I am Thiha Yarzar, a political refugee from Burma. I arrived in Australia on 24th May 2012, just over 4 years ago. I would like to share some of my story with you about my life in Burma, my journey to Australia and my experience as a refugee resettled in Melbourne.
Since a young age I have stood up for democracy, human rights, social justice and equality for my country. I have fought very hard for these values, and have paid a high price. I have spent nearly 18 of my 50 years as a political prisoner in Burma. I have experienced and witnessed atrocities that should not be known to any living being. But I survived. After my release in September 2008, I could no longer remain in Burma due to pressure from the Burmese Military Regime who tried to persuade me to join them for propaganda against democracy. Because I was still determined to fight for democracy in my country, this meant that my life was at risk. I had no option but to flee Burma and so I made the risky journey to Thailand to seek asylum.
Once I crossed the border I arrived in a little Thai town called Mae Sot where I was considered to be an illegal person as I had no passport and no visa. I went directly to UNHCR to seek protection. I was told by UN officials that despite my well-known history of persecution, they could not assist me due to Thailand not being signatory to the International Refugee Convention. I then lived without protection, as an illegal person in Thailand for over three years where I was arrested and detained several times, facing constant threats of deportation and extortion.
During my times of struggle in Thailand, I met my soon-to-be wife Julia Carroll (Yarzar) who was undertaking her PhD in Mental Health on the Thai-Burma boarder providing training to refugee communities and other NGOs. Finally, at the end of 2011 I applied for an Australian Government Humanitarian Offshore visa and two months later I was invited to the Australian Embassy in Bangkok. I was interviewed and my application was given priority status due the ongoing dangers I faced in Thailand. After a very anxious 6 month wait, my application was accepted and I was then brought to Australia to begin my new life.
I recall arriving to Tullamarine airport and realising for that the first time since being arrested in 1991, I was finally a legal resident of a country. This for me meant that I got my identity back. I was not running anymore. Shortly after, I was referred to refugee settlement services and linked into an Adult Migrant English Program (AMEP). My English was assessed to be at a high level so I enrolled in a Diploma of Community Development at RMIT where I graduated in 2013.
In 2013, about 18 months after I arrived, I was successful in obtaining my first paid employment in Australia with Wesley Mission Victoria as a Residential Support Worker within the Community Detention Program supporting asylum seeker young people. This gave me a sense of pride and happiness as I was able to provide support to asylum seekers and continue my passion for social justice and equality. During this year I also began working as an interpreter with Victorian Interpreting and Translating Services.
In February 2014, my wife and I celebrated the arrival of our precious daughter Charlotte.
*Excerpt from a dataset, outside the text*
Simulation summary

rhombohedral RhCo₃Si₄ (R3) (+2.4% equibiaxial strain in (0001)) was studied in GGA-PBE, where its volume per atom equals 12 Å3/atom. Within GGA-PBEsol, WTaAg2 (Imm2) is found to have an average DOS within approximately ±0.2 eV of the Fermi level of 0.948 states/eV per atom and a mean carrier speed at the Fermi energy of 2.712 10⁵ m/s. Within LDA, trigonal BeCl₂ (beryllium dichloride) (P3̄m1) is found to have a G_H of 17.65 GPa, a Young's modulus (Voigt–Reuss–Hill average) of 45.38 GPa, a total-energy difference E − E_Ibam of 172.8 meV per atom and a Poisson's ratio (Voigt–Reuss–Hill average) of 0.285. Within r²SCAN, thortveitite (scandium pyrosilicate) (C2/m) is found to have a hole conductivity effective mass (directional harmonic mean) of 3.062 mₑ. face-centered cubic elemental rhodium (under an applied pressure of 15 GPa) was studied in MEAM (force field), where its volume per atom equals 13 Å3/atom. As measured, Rh (Fm-3m) at ambient pressure has a volume of 13.75 Å³/atom (diffraction). Within r²SCAN, tetragonal PbTiO₃ (lead(II) titanate) (P4mm) (+3.6% (001) biaxial strain, out-of-plane dimension fixed) is found to have a strain energy of 31.18 meV per atom and an avg. in-plane stress (+ = tension) of 10.16 GPa. Within r²SCAN, trigonal CsSbP₂O₈ (P3̄) (-1.6% axial strain in the [0001] direction) is found to have a CBM effective mass of 1.05 mₑ. Within LDA, orthorhombic AlB₃As₄ (Imm2) (under an applied pressure of 3 GPa) is found to have a volume per atom of 15 Å3/atom. orthorhombic W₆Ir₅Pt (Pmm2) (under an applied pressure of 5 GPa) was studied in GGA-PBEsol, where its volume per atom equals 15 Å3/atom. tetragonal HfSnGe₂O₈ (I4̄) was studied in MACE-MPA-0 (machine-learned potential), where its formation energy equals -2.2 eV/atom. cubic Ni₄MnAl₃ (Im3̄m) was studied in GGA-PBEsol, where its magnetization M equals 0.5 μB per atom. Within r2SCAN+rVV10, GaB3As4 (Imm2) (at 3 GPa) is found to have a unit-cell parameter a of 3.488 Å, a cell parameter along the b axis of 13.68 Å, a c-axis length of 6.160 Å, a crystal density of 4.541 g/cm^3, a mean nearest-neighbour distance of 1.991 Å and an As-site bond distance averaged over the first neighbor shell of 1.991 Å. TiCu (P-6m2) was studied in EAM (force field) (remark: doubtful: it relaxed to a cell whose proportions differ from the given one's by over 8%; without LO-TO splitting), where its highest Γ-point phonon frequency equals 282 1/cm. Within GGA-PBEsol, orthorhombic ordered Si₀.₅Ge₀.₅ (Pmna) (-1% equibiaxial strain in (001)) (remark: doubtful: the gap is so narrow that the bands may be inverted) is found to have a hole conductivity effective mass (directional harmonic mean) of 0.146 mₑ. Within WC, rhombohedral Pd₃Ni₄ (R3̄m) (spin-unpolarized) (remark: doubtful) is found to have an average DOS within approximately ±0.4 eV of the Fermi level of 1.949 states/eV per atom. tetragonal Na₂ScBiSb (P4/nmm) (+0.8% equibiaxial strain in (001)) was studied in GGA-PBE, where its theoretical band gap E_g equals 0.0 eV. Within SevenNet-l3i5 (machine-learned potential), tetragonal Li₂TaNbS₆ (P4/m) is found to have a formation energy of -0.8 eV/atom. Within vdW-DF2, TaRu3 (Pm-3m) is found to have a volume per atom of 16 Å3/atom. Within GGA-PBEsol, KSnF3 (Pm-3m) is found to have a formation energy of -2.4 eV/atom. Within GGA-PBE, delta-molybdenum mononitride (P6₃mc) (+2% equibiaxial strain in (0001)) is found to have a volume per atom of 10 Å3/atom. In experiments on unstrained MoN (P63mc), the volume is 10.01 Å³/atom (diffraction). orthorhombic Ti₂CuAl (Pmmm) was studied in r²SCAN, where its average DOS within approximately ±0.2 eV of the Fermi level equals 0.897 states/eV per atom. Within GGA-PBEsol, monoclinic ordered Hf₀.₈Zr₀.₂O₂ (C2/m) is found to have a unit-cell parameter a of 11.79 Å, a cell parameter along the b axis of 3.557 Å, a c-axis length of 8.711 Å, a crystal density of 10.08 g/cm^3, a mean nearest-neighbour distance of 2.169 Å and an interaxial angle β in the conventional cell of 119.5 °. rhombohedral La₂FeGaO₆ (R3̄) (in the unit cell of La₂FeAlO₆) was studied in GGA-PBE, where its magnetization M equals 0.5 μB per atom. orthorhombic GeTaP₂Cl (Ima2) was studied in PET-OMAD-S (machine-learned potential), where its formation energy equals -0.2 eV/atom.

In 2015, I returned to study a Diploma of Interpreting at RMIT where I obtained my National Accreditation for Translators and Interpreters (NAATI). In late 2015 my career opportunities expanded as I began working at Swinburne University part-time as a Pathways Counsellor, providing education and career advice for students from migrant, refugee and asylum seeker backgrounds. With great excitement in late 2015 I also joined the Settlement team at Jesuit Social Services as a part-time Community Development Worker. I am really enjoying my role and being part of my team and the broader organisation of Jesuit Social Services. I feel proud to be part of a team and an organisation who are determined to support and advocate for the needs of refugees and newly arrived communities.
I am happy. I am happy enjoying my life with my little family, my lovely wife and daughter. We have recently bought our first home and moved into our beautiful and safe neighbourhood. I am also excited to be awaiting my Australian citizenship and looking forward to being able to vote during future State and Federal elections. I feel very grateful for the past four years as I have achieved so much, more than I had in the previous 25 years! I could not have done this without the welcoming support of my wife’s family, our friends and organisations like Jesuit Social Services who have supported my career development. I am also grateful for the settlement services that assisted me to find my feet in my new country, I now feel so satisfied that I am able to provide this service to other refugees within the Australian community.